● **Exercise prompt**: The whole listing, repeated exactly, is what this task asks for.

● **Dataset extract**:
--------

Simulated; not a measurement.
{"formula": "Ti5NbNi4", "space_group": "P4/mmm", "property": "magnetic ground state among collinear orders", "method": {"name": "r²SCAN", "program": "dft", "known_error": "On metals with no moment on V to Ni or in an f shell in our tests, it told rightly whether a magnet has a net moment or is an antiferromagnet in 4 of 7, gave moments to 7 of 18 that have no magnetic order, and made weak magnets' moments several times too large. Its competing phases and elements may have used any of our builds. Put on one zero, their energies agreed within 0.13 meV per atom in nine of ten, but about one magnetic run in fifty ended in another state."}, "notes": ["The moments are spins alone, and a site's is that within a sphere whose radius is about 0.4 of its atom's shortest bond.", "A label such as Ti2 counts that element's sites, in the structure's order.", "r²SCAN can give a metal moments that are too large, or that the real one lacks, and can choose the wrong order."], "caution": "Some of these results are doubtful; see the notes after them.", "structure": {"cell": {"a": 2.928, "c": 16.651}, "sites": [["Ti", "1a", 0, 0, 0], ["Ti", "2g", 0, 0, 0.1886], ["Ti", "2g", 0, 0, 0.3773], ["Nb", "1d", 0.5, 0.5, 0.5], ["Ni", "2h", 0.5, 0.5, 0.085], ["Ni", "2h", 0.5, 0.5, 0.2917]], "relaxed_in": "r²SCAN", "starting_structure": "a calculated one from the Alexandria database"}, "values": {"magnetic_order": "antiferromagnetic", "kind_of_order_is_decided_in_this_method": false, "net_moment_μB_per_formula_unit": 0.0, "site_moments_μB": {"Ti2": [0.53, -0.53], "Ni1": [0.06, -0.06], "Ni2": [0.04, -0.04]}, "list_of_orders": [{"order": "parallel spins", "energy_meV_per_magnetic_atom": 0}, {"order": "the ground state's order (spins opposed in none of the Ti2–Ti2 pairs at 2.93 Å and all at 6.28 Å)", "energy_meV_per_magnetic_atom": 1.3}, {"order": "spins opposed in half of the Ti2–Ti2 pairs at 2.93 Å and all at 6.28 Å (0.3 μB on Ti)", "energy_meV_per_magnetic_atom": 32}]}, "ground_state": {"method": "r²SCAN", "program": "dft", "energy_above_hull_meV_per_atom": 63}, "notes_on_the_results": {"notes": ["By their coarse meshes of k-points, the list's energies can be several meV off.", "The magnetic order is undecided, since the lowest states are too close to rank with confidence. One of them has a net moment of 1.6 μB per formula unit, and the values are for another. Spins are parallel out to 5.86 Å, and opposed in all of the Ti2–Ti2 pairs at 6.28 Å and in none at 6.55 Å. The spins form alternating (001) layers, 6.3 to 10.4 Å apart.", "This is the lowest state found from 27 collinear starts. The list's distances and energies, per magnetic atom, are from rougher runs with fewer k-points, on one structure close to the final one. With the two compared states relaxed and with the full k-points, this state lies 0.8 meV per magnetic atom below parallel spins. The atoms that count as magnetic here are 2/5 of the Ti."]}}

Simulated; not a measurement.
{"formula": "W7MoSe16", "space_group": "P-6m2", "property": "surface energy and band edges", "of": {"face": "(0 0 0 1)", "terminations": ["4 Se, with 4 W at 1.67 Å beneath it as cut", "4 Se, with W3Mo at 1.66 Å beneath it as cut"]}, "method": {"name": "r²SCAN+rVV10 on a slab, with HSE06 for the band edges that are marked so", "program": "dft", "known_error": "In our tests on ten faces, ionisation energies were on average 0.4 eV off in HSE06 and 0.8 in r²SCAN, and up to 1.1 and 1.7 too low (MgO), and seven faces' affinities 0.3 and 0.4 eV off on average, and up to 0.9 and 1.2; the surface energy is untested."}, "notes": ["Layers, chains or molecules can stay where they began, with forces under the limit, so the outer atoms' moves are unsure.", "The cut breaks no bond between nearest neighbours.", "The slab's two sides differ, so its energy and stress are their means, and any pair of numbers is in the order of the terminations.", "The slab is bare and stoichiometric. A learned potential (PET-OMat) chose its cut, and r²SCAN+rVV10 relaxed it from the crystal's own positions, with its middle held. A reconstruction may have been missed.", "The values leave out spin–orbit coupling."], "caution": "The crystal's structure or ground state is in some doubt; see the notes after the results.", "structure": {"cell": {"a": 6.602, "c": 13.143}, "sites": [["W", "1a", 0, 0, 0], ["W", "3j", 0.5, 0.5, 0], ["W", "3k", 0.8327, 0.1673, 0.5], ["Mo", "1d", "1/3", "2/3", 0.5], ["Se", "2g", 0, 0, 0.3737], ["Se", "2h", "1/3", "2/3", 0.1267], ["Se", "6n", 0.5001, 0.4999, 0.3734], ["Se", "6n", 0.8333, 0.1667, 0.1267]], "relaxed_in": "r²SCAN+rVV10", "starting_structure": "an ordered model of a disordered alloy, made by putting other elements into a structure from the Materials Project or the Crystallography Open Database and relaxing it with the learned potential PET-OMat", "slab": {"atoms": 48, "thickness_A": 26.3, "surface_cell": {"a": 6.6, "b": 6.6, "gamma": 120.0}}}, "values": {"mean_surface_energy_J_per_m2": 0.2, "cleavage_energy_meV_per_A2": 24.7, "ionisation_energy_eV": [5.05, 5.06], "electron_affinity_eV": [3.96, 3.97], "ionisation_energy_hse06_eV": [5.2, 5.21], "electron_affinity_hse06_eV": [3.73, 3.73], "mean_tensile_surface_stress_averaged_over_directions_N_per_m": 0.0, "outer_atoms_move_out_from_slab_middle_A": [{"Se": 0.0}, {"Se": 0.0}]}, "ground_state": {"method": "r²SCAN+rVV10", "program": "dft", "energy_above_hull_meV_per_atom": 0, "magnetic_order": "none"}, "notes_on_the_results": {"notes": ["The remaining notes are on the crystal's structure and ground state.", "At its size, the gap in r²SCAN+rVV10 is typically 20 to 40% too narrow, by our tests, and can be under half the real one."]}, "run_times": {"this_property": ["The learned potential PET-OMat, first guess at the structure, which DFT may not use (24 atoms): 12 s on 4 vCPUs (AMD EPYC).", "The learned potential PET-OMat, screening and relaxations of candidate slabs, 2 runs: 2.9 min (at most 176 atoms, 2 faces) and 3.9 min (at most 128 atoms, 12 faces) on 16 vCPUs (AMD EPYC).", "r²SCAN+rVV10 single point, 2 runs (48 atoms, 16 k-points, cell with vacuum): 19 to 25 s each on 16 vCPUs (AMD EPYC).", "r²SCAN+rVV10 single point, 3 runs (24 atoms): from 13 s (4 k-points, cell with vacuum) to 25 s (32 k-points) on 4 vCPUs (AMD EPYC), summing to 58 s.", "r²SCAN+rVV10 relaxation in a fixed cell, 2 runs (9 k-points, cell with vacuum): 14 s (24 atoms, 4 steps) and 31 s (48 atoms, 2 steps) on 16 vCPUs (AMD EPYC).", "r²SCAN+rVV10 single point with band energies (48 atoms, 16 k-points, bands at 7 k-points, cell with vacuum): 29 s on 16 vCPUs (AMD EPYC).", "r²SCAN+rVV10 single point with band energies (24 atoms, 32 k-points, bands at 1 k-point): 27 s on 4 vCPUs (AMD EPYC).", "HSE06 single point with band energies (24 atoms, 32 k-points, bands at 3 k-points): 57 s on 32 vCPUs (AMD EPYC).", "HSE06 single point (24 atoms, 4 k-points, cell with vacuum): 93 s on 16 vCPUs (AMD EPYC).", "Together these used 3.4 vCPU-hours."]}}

--------

● **Solution**:
Simulated; not a measurement.
{"formula": "Ti5NbNi4", "space_group": "P4/mmm", "property": "magnetic ground state among collinear orders", "method": {"name": "r²SCAN", "program": "dft", "known_error": "On metals with no moment on V to Ni or in an f shell in our tests, it told rightly whether a magnet has a net moment or is an antiferromagnet in 4 of 7, gave moments to 7 of 18 that have no magnetic order, and made weak magnets' moments several times too large. Its competing phases and elements may have used any of our builds. Put on one zero, their energies agreed within 0.13 meV per atom in nine of ten, but about one magnetic run in fifty ended in another state."}, "notes": ["The moments are spins alone, and a site's is that within a sphere whose radius is about 0.4 of its atom's shortest bond.", "A label such as Ti2 counts that element's sites, in the structure's order.", "r²SCAN can give a metal moments that are too large, or that the real one lacks, and can choose the wrong order."], "caution": "Some of these results are doubtful; see the notes after them.", "structure": {"cell": {"a": 2.928, "c": 16.651}, "sites": [["Ti", "1a", 0, 0, 0], ["Ti", "2g", 0, 0, 0.1886], ["Ti", "2g", 0, 0, 0.3773], ["Nb", "1d", 0.5, 0.5, 0.5], ["Ni", "2h", 0.5, 0.5, 0.085], ["Ni", "2h", 0.5, 0.5, 0.2917]], "relaxed_in": "r²SCAN", "starting_structure": "a calculated one from the Alexandria database"}, "values": {"magnetic_order": "antiferromagnetic", "kind_of_order_is_decided_in_this_method": false, "net_moment_μB_per_formula_unit": 0.0, "site_moments_μB": {"Ti2": [0.53, -0.53], "Ni1": [0.06, -0.06], "Ni2": [0.04, -0.04]}, "list_of_orders": [{"order": "parallel spins", "energy_meV_per_magnetic_atom": 0}, {"order": "the ground state's order (spins opposed in none of the Ti2–Ti2 pairs at 2.93 Å and all at 6.28 Å)", "energy_meV_per_magnetic_atom": 1.3}, {"order": "spins opposed in half of the Ti2–Ti2 pairs at 2.93 Å and all at 6.28 Å (0.3 μB on Ti)", "energy_meV_per_magnetic_atom": 32}]}, "ground_state": {"method": "r²SCAN", "program": "dft", "energy_above_hull_meV_per_atom": 63}, "notes_on_the_results": {"notes": ["By their coarse meshes of k-points, the list's energies can be several meV off.", "The magnetic order is undecided, since the lowest states are too close to rank with confidence. One of them has a net moment of 1.6 μB per formula unit, and the values are for another. Spins are parallel out to 5.86 Å, and opposed in all of the Ti2–Ti2 pairs at 6.28 Å and in none at 6.55 Å. The spins form alternating (001) layers, 6.3 to 10.4 Å apart.", "This is the lowest state found from 27 collinear starts. The list's distances and energies, per magnetic atom, are from rougher runs with fewer k-points, on one structure close to the final one. With the two compared states relaxed and with the full k-points, this state lies 0.8 meV per magnetic atom below parallel spins. The atoms that count as magnetic here are 2/5 of the Ti."]}}

Simulated; not a measurement.
{"formula": "W7MoSe16", "space_group": "P-6m2", "property": "surface energy and band edges", "of": {"face": "(0 0 0 1)", "terminations": ["4 Se, with 4 W at 1.67 Å beneath it as cut", "4 Se, with W3Mo at 1.66 Å beneath it as cut"]}, "method": {"name": "r²SCAN+rVV10 on a slab, with HSE06 for the band edges that are marked so", "program": "dft", "known_error": "In our tests on ten faces, ionisation energies were on average 0.4 eV off in HSE06 and 0.8 in r²SCAN, and up to 1.1 and 1.7 too low (MgO), and seven faces' affinities 0.3 and 0.4 eV off on average, and up to 0.9 and 1.2; the surface energy is untested."}, "notes": ["Layers, chains or molecules can stay where they began, with forces under the limit, so the outer atoms' moves are unsure.", "The cut breaks no bond between nearest neighbours.", "The slab's two sides differ, so its energy and stress are their means, and any pair of numbers is in the order of the terminations.", "The slab is bare and stoichiometric. A learned potential (PET-OMat) chose its cut, and r²SCAN+rVV10 relaxed it from the crystal's own positions, with its middle held. A reconstruction may have been missed.", "The values leave out spin–orbit coupling."], "caution": "The crystal's structure or ground state is in some doubt; see the notes after the results.", "structure": {"cell": {"a": 6.602, "c": 13.143}, "sites": [["W", "1a", 0, 0, 0], ["W", "3j", 0.5, 0.5, 0], ["W", "3k", 0.8327, 0.1673, 0.5], ["Mo", "1d", "1/3", "2/3", 0.5], ["Se", "2g", 0, 0, 0.3737], ["Se", "2h", "1/3", "2/3", 0.1267], ["Se", "6n", 0.5001, 0.4999, 0.3734], ["Se", "6n", 0.8333, 0.1667, 0.1267]], "relaxed_in": "r²SCAN+rVV10", "starting_structure": "an ordered model of a disordered alloy, made by putting other elements into a structure from the Materials Project or the Crystallography Open Database and relaxing it with the learned potential PET-OMat", "slab": {"atoms": 48, "thickness_A": 26.3, "surface_cell": {"a": 6.6, "b": 6.6, "gamma": 120.0}}}, "values": {"mean_surface_energy_J_per_m2": 0.2, "cleavage_energy_meV_per_A2": 24.7, "ionisation_energy_eV": [5.05, 5.06], "electron_affinity_eV": [3.96, 3.97], "ionisation_energy_hse06_eV": [5.2, 5.21], "electron_affinity_hse06_eV": [3.73, 3.73], "mean_tensile_surface_stress_averaged_over_directions_N_per_m": 0.0, "outer_atoms_move_out_from_slab_middle_A": [{"Se": 0.0}, {"Se": 0.0}]}, "ground_state": {"method": "r²SCAN+rVV10", "program": "dft", "energy_above_hull_meV_per_atom": 0, "magnetic_order": "none"}, "notes_on_the_results": {"notes": ["The remaining notes are on the crystal's structure and ground state.", "At its size, the gap in r²SCAN+rVV10 is typically 20 to 40% too narrow, by our tests, and can be under half the real one."]}, "run_times": {"this_property": ["The learned potential PET-OMat, first guess at the structure, which DFT may not use (24 atoms): 12 s on 4 vCPUs (AMD EPYC).", "The learned potential PET-OMat, screening and relaxations of candidate slabs, 2 runs: 2.9 min (at most 176 atoms, 2 faces) and 3.9 min (at most 128 atoms, 12 faces) on 16 vCPUs (AMD EPYC).", "r²SCAN+rVV10 single point, 2 runs (48 atoms, 16 k-points, cell with vacuum): 19 to 25 s each on 16 vCPUs (AMD EPYC).", "r²SCAN+rVV10 single point, 3 runs (24 atoms): from 13 s (4 k-points, cell with vacuum) to 25 s (32 k-points) on 4 vCPUs (AMD EPYC), summing to 58 s.", "r²SCAN+rVV10 relaxation in a fixed cell, 2 runs (9 k-points, cell with vacuum): 14 s (24 atoms, 4 steps) and 31 s (48 atoms, 2 steps) on 16 vCPUs (AMD EPYC).", "r²SCAN+rVV10 single point with band energies (48 atoms, 16 k-points, bands at 7 k-points, cell with vacuum): 29 s on 16 vCPUs (AMD EPYC).", "r²SCAN+rVV10 single point with band energies (24 atoms, 32 k-points, bands at 1 k-point): 27 s on 4 vCPUs (AMD EPYC).", "HSE06 single point with band energies (24 atoms, 32 k-points, bands at 3 k-points): 57 s on 32 vCPUs (AMD EPYC).", "HSE06 single point (24 atoms, 4 k-points, cell with vacuum): 93 s on 16 vCPUs (AMD EPYC).", "Together these used 3.4 vCPU-hours."]}}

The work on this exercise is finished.